The New York Times reported Appeals Courts Pushed to Right by Bush Choices.

"Republican-appointed judges, most of them conservatives, are projected to make up about 62 percent of the bench next Inauguration Day, up from 50 percent when Mr. Bush took office. They control 10 of the 13 circuits, while judges appointed by Democrats have a dwindling majority on just one circuit." W. appointed 61 judges, Clinton 65. The federal courts are even more important since the Supreme Court is only taking about 75 cases a year, about half as many as it used to. Roberts talked about increasing that number but it hasn't happened yet.

The story that leads off the article makes the point perfectly:

"After a group of doctors challenged a South Dakota law forcing them to inform women that abortions “terminate the life of a whole, separate, unique living human being” — using exactly that language — President Bush’s appointees to the federal appeals courts took control. A federal trial judge, stating that whether a fetus is human life is a matter of debate, had blocked the state from enforcing the 2005 law as a likely violation of doctors’ First Amendment rights. And an appeals court panel had upheld the injunction. But this past June, the full United States Court of Appeals for the Eighth Circuit voted 7 to 4 to overrule those decisions and allow the statute to take immediate effect. The majority argued that it is objectively true that human life begins at conception, and that the state can force doctors to say so."

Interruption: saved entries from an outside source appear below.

Crystal record: Zr3PbO8 (C222)

This crystal was derived from PbO2 (I41/amd) by replacing 75% of the Pb by Zr in an ordered pattern.

Method
r2SCAN: meta-GGA DFT (our DFT code), gave the structure
HSE06: hybrid DFT (our DFT code), relaxed for itself
PBEsol: plane-wave DFT (our DFT code), relaxed for itself

Computing times, on virtual CPUs of a shared AMD EPYC server
Method | k-points | One run
r2SCAN (our DFT code) | 6×6×6 | 1.9 min on 1 CPU
PBEsol (our DFT code) | 6×6×6 | 67 s on 1 CPU
revTPSS (VASP) | 6×6×6 | not given
HSE06 (our DFT code) | 3×3×3 | 83 s on 1 CPU
One run is the wall time to compute the 12-atom cell from scratch, at fixed geometry with those k-points, plus any analysis of its bands, orbitals and charges, which differs between methods. Semilocal runs correct the energies, forces and stresses of HSE06 (our DFT code) for a coarse k-mesh, and a single run's time leaves them out.

Spin-orbit coupling is left out of the properties listed below, though the crystal holds Pb. The HSE06 k-mesh is coarse, which can put its gap about 0.05 eV off.

Properties
Property | Method and value
Band gap (eV) | r2SCAN gives 3.24, HSE06 gives 4.44, PBEsol gives 2.72
Formation energy (eV/atom) | r2SCAN gives −2.981, HSE06 gives −2.843, PBEsol gives −2.791
Volume per atom (Å³) | r2SCAN gives 14.79, HSE06 gives 14.62, PBEsol gives 14.70
Bulk modulus (GPa) | PBEsol gives 163
Harmonic-mean electron mass (m_e) | r2SCAN gives 1.887, HSE06 gives 1.913, PBEsol gives 1.694
Shear modulus (GPa) | PBEsol gives 30

In r2SCAN the gap is nearly direct in this ordered cell; the valence edge is mainly O p; the conduction edge is mainly Pb s and O p.

Stability
At 0 K, r2SCAN finds no imaginary vibration at the zone centre. Its r2SCAN energy of mixing from PbO2 and ZrO2 in the I41/amd structure is +16 meV/atom.

Structure
The crystal is orthorhombic (C222). Its primitive cell in POSCAR format:
Zr3PbO8
1.0
0 4.028 4.028
0 -4.0285 4.0285
5.4689 -2.014 -2.014
O Zr Pb
8 3 1
Direct
0.7967 0.5 0.5934
0.3014 0 0.6028
0.2011 0.2451 0.894
0.6929 0.7549 0.894
0.7989 0.2451 0.106
0.3071 0.7549 0.106
0.6986 0 0.3972
0.2033 0.5 0.4066
0 0.2472 0.5
0.5 0.7528 0.5
0.5 0 0
0 0.5 0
ReWMo2O12 (Imm2)

This crystal was derived from WMoO6 (Imma; itself made from WO3 by substitution) by replacing 50% of the W by Te in an ordered pattern, then replacing Te by Re.

The geometry is from LDA (VASP, 520 eV cutoff) under symmetry constraints. Values from the machine-learned potential PET-MAD-S 1.6 follow a separate relaxation.

Computing times, on virtual CPUs of a shared server
Method | k-points | One run
LDA (VASP) | 6×6×6 | 2.4 min on 6 CPUs
r2SCAN (VASP) | 6×6×6 | 3.5 min on 12 CPUs
PET-MAD-S 1.6 | n/a | under 1 s on 1 CPU
One run is the wall time to compute the 16-atom cell from scratch, at fixed geometry with those k-points, plus any analysis of its bands, orbitals and charges, which differs between methods.

The density of states is a broadened average over interpolated bands, and can be 20% or more from the value at the Fermi level itself.

Method | Formation energy (eV/atom) | Volume per atom (Å³) | Density of states within 0.4 eV of E_F (states/eV per atom)
LDA | −2.246 | 13.45 | 0.13
PET-MAD-S 1.6 | n/a | 13.87 | n/a

It has no band gap in LDA, and the states at the Fermi level are mainly Mo d and Re d.

At 0 K, PET-MAD-S 1.6 finds it unstable, with imaginary vibration at the zone centre (down to 92i cm⁻¹).

The crystal is orthorhombic (Imm2). Its primitive cell in extended XYZ format, in Å:
16
Lattice="-3.839 -3.7438 -3.7423 -3.839 3.7438 3.7423 3.839 3.7438 -3.7423" pbc="T T T"
O -1.891 0 -5.613
O -1.971 0 -1.871
O -0.002 0 0
O -0.006 1.893 -1.871
O 0.003 3.744 -0.019
O 0.007 1.867 -5.613
O -1.849 3.744 -1.871
O -1.983 3.744 1.871
O 0.003 3.744 -3.724
O -3.832 1.877 -1.871
O -0.002 0 -3.742
O -0.006 5.595 -1.871
Mo -0.202 0 -1.871
Mo -3.614 3.744 -1.871
Re 0.186 3.744 -1.871
W -4.037 0 -1.871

"In the case of the 2005 South Dakota abortion law, the dissenters — including two Democratic appointees, a Reagan appointee, and a Bush appointee — portrayed the court’s decision as a sharp change in direction. The majority, they contended, had not only bypassed “important principles of constitutional law laid down by the Supreme Court” but also violated the appeals court’s established standards for issuing preliminary injunctions."

"Senator John McCain, the Republican presidential nominee, has promised to appoint judges in the same ideological mold as Mr. Bush did, while Senator Barack Obama, a Democrat, has said he will select judges with greater “empathy” for the disadvantaged."

"An Obama victory could roll back the Republican advantage on the appeals courts and even create a Democratic majority by 2013, according to a study of potential vacancies by Russell Wheeler of the Brookings Institution. But if Mr. McCain wins, Republicans could achieve commanding majorities on all 13 circuits."